Jonathan Gullis MP

A group of Conservative MPs have launched a campaign seeking to overturn the ban on creating new grammar schools. The Telegraph reported on May 3rd that the MPs are campaigning for new selective free schools to be built in disadvantaged communities in the North of England. Jonathan Gullis the MP leading the group, claims lifting a ban on new grammar schools would help “level up” education for poorer areas.

Comprehensive Future has written to Jonathan Gullis MP inviting him to share the evidence used to support this plan. CF hope to secure a House of Commons event for both groups of campaigners to discuss the evidence for and against expanding selective education.

Comprehensive Future’s Chair, Dr Nuala Burgess, said “We challenge Gullis to a debate on the merits of grammar schools as engines of social mobility. We have the peer-reviewed research evidence to show that these schools do nothing of the sort.

“Countless studies show that poorer children and those with additional learning needs – the very children who should be at the heart of this Government’s levelling up agenda –are the least likely to be accepted into a grammar school. The research also confirms that grammar schools generate wider attainment gaps in areas where they exist. Results in grammar school areas are no better than comprehensive areas and in some selective areas, such as Kent, overall GCSE results are worse than the national average.

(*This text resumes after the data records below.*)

Computed values

[PBEsol+SOC] tetragonal Au3Mg4 (space group No. 139), biaxially strained by +1.2% in the (110) plane: near-Fermi-level density of states (DOS, window half-width ≈ 0.2 eV) = 0.329 states/eV per atom
[HSE06] KGa6 (space group Pm-3m): near-Fermi-level density of states (DOS, window half-width ≈ 0.2 eV) = 0.326 states/eV per atom
[LDA] C20H14N2 (space group P-1) (remark: doubtful): directionally averaged hole effective mass (harmonic mean) = 3.210 m_0
[r²SCAN] Ta2GaC MAX phase (space group No. 194), biaxially strained by +1% in the (0001) plane: lattice strain Δd/d0 of the (0001) planes = -1.033 %
[r²SCAN+D3(BJ)] triclinic C4H12F4O2Se2Sn2 (space group No. 2): a-axis lattice constant = 5.691 Å, lattice constant b = 7.559 Å, lattice parameter c = 7.849 Å, density = 3.058 g/cm3, mean NN distance = 1.408 Å, shortest O–neighbor distance in the first coordination shell = 1.715 Å
[PBEsol] hexagonal Ni5Cu (space group No. 187), biaxially strained by +0.75% in the (0001) plane: net magnetization = 0.5 μB per atom
[SevenNet-l3i5 (machine-learned potential)] trigonal Pd2AuTe6 (space group No. 162), P-31m ordering, 33% unlike pairs: atomic volume = 26 Å³/atom
[MACE-MPA-0 (machine-learned potential)] orthorhombic MnSn4 (space group No. 69): G_VRH = 22.85 GPa, Young's modulus (Voigt–Reuss–Hill average) = 57.48 GPa, isotropic Poisson ratio (VRH) = 0.258, longitudinal sound speed in the polycrystalline material = 3.172 km s⁻¹, vt (polycrystal) = 1.812 km s⁻¹, Debye temperature (elastic) = 204.3 K
[r²SCAN] rhombohedral Cr2InTaO6 (space group No. 146): density = 7.183 g/cm3, mean NN distance = 2.009 Å, a-axis lattice constant = 5.201 Å, lattice parameter c = 14.67 Å, mean first-shell distance at the Cr site = 2.134 Å
[DD-PBE0] trigonal CaSiSeO6 (space group No. 149): computed minimum direct band gap = 6.463 eV
[HISS+SOC] tetragonal Cs2WCl4I2 (space group No. 139) (remark: doubtful): computed band gap = 1.8 eV
[PBEsol] monoclinic CrInTe4 (space group No. 10), at the lattice parameters of CrAuTe4: net magnetization = 0.0 μB per atom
{"formula": "cubic CuRhZr₂", "sg": "Fm3̄m, No. 225", "case": "(110) surface", "xc": "RPBE", "RPBE adsorption energy of CO [eV]": -1.91}
{"formula": "orthorhombic Cu₇PbSr₈F₃₂", "sg": "Immm, No. 71", "xc": "r²SCAN+U", "rigidity modulus [GPa]": 26, "Young's modulus (Y) [GPa]": 70}
{"formula": "La2NiPt", "sg": "Amm2", "xc": "r²SCAN", "net magnetization [μB/atom]": 0.00}
{"formula": "orthorhombic Ru₂CaSrO₆", "sg": "Pmc2₁, No. 26", "xc": "r²SCAN", "ΔHf [eV/atom]": -2.05}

“Where is Gullis’ evidence that grammar schools improve social mobility and bring opportunity to disadvantaged areas? CF would genuinely like to hear it and invite him to debate the issue with us. We think it would be a very useful opportunity to have this matter discussed properly and in the open. We share Gullis’ conviction in believing in a type of education which brings the very best out of England’s disadvantaged children. All that Mr Gullis and Comprehensive Future appear to disagree about is the type of school which would achieve the very best for disadvantaged and all children.”

Comprehensive Future has recently completed a major research project looking at data from selective schools in England. The research for CF’s interactive map of grammar schools in England shows that just 5% of grammar school pupils are eligible for free school meals, while the average in non-selective schools is 23%. Findings also show that 1 in 10 grammar school pupils previously attended a fee paying ‘prep’ school, demonstrating the demographic profile of a typical grammar school is skewed towards wealthier pupils. In 2018, Durham University undertook a large-scale study of more than 500,000 pupils in England and concluded that “results from grammar schools are no better than expected” once social factors such as poverty, ethnicity, language, and special educational needs were taken into account.

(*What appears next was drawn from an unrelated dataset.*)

DFT results

crystal; space group; system; method; density of states N(E) averaged over approximately E_F ± 0.4 eV [states/eV per atom]
CaIrO3; P6322; Rh substituting for Ir, 1 in 6; optB88-vdW; 0.431
ReMo3S6Te2; Pmm2; -; r2SCAN+D3(BJ); 0.245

Dr Nuala Burgess said, “I think Mr Gullis might be surprised by the evidence we have uncovered. A very small proportion of children on free school meals attend grammar schools in deprived coastal towns such as Kent and Lincolnshire, as well as disadvantaged areas of Walsall and Wolverhampton. These areas also have a thriving 11-plus tuition industry which prey on families who pay for coaching they can ill-afford. We can find no evidence which confirms grammar school boost social mobility in deprived areas. If anything, they have a seriously detrimental effect.

“This campaign to build new grammar schools seems to be driven by ideology, not evidence. We hope Jonathan Gullis and other MPs who are part of this campaign will accept our invitation for a debate. We welcome the opportunity of engaging with them and to hear any research-based, peer-reviewed evidence they may have.”

CF’s email to Jonathan Gullis MP

Dear Jonathan Gullis,

Comprehensive Future is a campaign group that promotes the benefits of comprehensive education and fair admissions to school. We are surprised to learn of your new campaign to expand the grammar school system on the grounds that they promote social mobility in areas of social disadvantage. All the research-based, peer-reviewed evidence we have accessed would seem to confirm that grammar schools do not promote social mobility.

As we are sure you will agree, schools policy should be based on evidence. We would like to  understand the research on which you rely which leads you to conclude that expanding the grammar school system will improve social mobility. All the evidence we have confirms that selective education widens achievement gaps and does little to promote opportunity for poorer pupils.

We very much hope that you would be willing to join Comprehensive Future to debate the merits of grammar school expansion in an event which we would host at the House of Commons. Please take this letter as an invitation to you, or any MP in your new campaign group, to join us in such a debate. We suggest that each side includes two or three speakers, one of which is an academic or someone from a reputable research body, who has conducted peer-reviewed educational research into the impact of grammar schools.

We would be delighted to hold the event on a date that works for you.